▶ **Task objective**:
Below are the records; give again exactly the line with "NiSO4·H2O in C2/c", the line with "functional: BLYP", and each line that lies between them, and nothing besides.

(Saved data entries)

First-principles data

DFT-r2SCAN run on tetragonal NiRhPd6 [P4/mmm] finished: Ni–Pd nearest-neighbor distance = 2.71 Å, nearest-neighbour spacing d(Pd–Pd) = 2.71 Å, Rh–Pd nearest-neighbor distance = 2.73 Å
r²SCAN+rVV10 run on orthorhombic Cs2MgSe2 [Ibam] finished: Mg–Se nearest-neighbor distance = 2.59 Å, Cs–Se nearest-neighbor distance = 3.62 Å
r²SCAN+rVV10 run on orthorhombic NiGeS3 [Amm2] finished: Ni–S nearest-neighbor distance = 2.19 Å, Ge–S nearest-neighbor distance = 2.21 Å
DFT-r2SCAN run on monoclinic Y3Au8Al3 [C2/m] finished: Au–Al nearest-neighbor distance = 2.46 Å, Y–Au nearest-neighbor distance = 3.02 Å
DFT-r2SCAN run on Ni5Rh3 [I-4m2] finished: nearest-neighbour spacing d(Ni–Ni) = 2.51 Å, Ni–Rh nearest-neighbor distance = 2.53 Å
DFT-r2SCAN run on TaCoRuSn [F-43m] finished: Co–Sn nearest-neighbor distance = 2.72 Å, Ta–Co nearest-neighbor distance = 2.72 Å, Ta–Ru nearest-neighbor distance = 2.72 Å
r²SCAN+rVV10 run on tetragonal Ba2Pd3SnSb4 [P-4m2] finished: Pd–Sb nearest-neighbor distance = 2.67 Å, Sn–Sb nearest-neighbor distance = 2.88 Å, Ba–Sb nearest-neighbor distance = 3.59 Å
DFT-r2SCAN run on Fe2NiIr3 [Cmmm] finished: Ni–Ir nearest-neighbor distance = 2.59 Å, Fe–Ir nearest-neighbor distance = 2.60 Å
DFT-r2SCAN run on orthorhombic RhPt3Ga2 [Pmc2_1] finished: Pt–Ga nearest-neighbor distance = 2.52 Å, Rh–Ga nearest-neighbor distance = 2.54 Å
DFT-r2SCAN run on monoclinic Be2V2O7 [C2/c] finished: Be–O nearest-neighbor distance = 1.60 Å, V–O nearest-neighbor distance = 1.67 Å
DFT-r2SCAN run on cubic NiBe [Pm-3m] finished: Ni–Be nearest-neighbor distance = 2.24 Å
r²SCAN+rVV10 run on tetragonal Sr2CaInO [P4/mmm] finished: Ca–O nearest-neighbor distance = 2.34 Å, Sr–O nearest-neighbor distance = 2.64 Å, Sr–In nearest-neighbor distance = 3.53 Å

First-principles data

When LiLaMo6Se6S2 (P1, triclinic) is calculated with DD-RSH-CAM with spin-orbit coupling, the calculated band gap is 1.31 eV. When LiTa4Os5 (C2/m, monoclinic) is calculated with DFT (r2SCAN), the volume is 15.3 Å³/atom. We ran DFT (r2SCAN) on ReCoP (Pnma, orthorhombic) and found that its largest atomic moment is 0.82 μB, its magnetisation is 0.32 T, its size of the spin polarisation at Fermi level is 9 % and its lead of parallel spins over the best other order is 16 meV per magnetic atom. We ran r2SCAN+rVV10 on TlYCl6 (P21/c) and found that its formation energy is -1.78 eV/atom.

==

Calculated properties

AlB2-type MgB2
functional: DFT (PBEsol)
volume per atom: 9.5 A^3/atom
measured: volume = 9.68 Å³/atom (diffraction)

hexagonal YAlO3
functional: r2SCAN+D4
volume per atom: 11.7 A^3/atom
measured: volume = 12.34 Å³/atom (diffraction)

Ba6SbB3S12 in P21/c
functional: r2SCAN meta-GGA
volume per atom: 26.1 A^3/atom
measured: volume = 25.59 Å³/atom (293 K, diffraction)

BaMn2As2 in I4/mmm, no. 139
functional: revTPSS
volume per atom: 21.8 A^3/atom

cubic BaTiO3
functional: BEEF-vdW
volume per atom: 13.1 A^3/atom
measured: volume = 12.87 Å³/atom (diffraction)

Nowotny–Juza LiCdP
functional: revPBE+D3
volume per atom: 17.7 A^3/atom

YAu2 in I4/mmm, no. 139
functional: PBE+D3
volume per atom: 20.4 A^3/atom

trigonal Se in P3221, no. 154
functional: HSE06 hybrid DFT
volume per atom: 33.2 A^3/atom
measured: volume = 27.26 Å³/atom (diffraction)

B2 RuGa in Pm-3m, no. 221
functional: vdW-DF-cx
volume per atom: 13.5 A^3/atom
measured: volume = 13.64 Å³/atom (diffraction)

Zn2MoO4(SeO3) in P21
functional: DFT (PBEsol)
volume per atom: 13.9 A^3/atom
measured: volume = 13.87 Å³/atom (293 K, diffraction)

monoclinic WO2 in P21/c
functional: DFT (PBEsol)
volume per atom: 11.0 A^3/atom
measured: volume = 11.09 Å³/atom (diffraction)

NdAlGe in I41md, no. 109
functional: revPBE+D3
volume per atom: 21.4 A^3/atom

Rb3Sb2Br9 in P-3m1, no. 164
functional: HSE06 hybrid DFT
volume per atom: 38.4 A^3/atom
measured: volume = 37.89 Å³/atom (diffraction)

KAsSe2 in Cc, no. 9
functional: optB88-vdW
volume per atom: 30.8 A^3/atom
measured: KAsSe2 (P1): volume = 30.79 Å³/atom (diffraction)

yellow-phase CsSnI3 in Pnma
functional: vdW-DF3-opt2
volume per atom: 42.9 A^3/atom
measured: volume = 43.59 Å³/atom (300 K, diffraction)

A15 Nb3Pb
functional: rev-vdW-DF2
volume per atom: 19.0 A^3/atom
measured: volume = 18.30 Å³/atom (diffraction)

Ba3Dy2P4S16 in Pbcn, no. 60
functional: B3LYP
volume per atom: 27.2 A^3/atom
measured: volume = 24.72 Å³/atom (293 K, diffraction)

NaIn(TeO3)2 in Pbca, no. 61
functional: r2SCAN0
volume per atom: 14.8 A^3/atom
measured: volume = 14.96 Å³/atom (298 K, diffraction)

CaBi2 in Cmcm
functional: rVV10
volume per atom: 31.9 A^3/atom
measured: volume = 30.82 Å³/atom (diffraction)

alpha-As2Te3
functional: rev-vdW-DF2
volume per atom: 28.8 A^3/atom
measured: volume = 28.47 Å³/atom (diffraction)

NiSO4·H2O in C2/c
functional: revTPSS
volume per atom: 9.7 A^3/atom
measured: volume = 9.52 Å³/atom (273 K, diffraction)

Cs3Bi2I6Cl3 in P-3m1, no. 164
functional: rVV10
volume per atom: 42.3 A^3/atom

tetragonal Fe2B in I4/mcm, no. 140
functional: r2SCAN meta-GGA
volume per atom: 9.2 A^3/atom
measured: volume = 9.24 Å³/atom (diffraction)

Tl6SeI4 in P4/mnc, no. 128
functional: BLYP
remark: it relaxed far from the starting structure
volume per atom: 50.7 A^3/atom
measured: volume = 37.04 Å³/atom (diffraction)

▶ **Solution**:
NiSO4·H2O in C2/c
functional: revTPSS
volume per atom: 9.7 A^3/atom
measured: volume = 9.52 Å³/atom (273 K, diffraction)

Cs3Bi2I6Cl3 in P-3m1, no. 164
functional: rVV10
volume per atom: 42.3 A^3/atom

tetragonal Fe2B in I4/mcm, no. 140
functional: r2SCAN meta-GGA
volume per atom: 9.2 A^3/atom
measured: volume = 9.24 Å³/atom (diffraction)

Tl6SeI4 in P4/mnc, no. 128
functional: BLYP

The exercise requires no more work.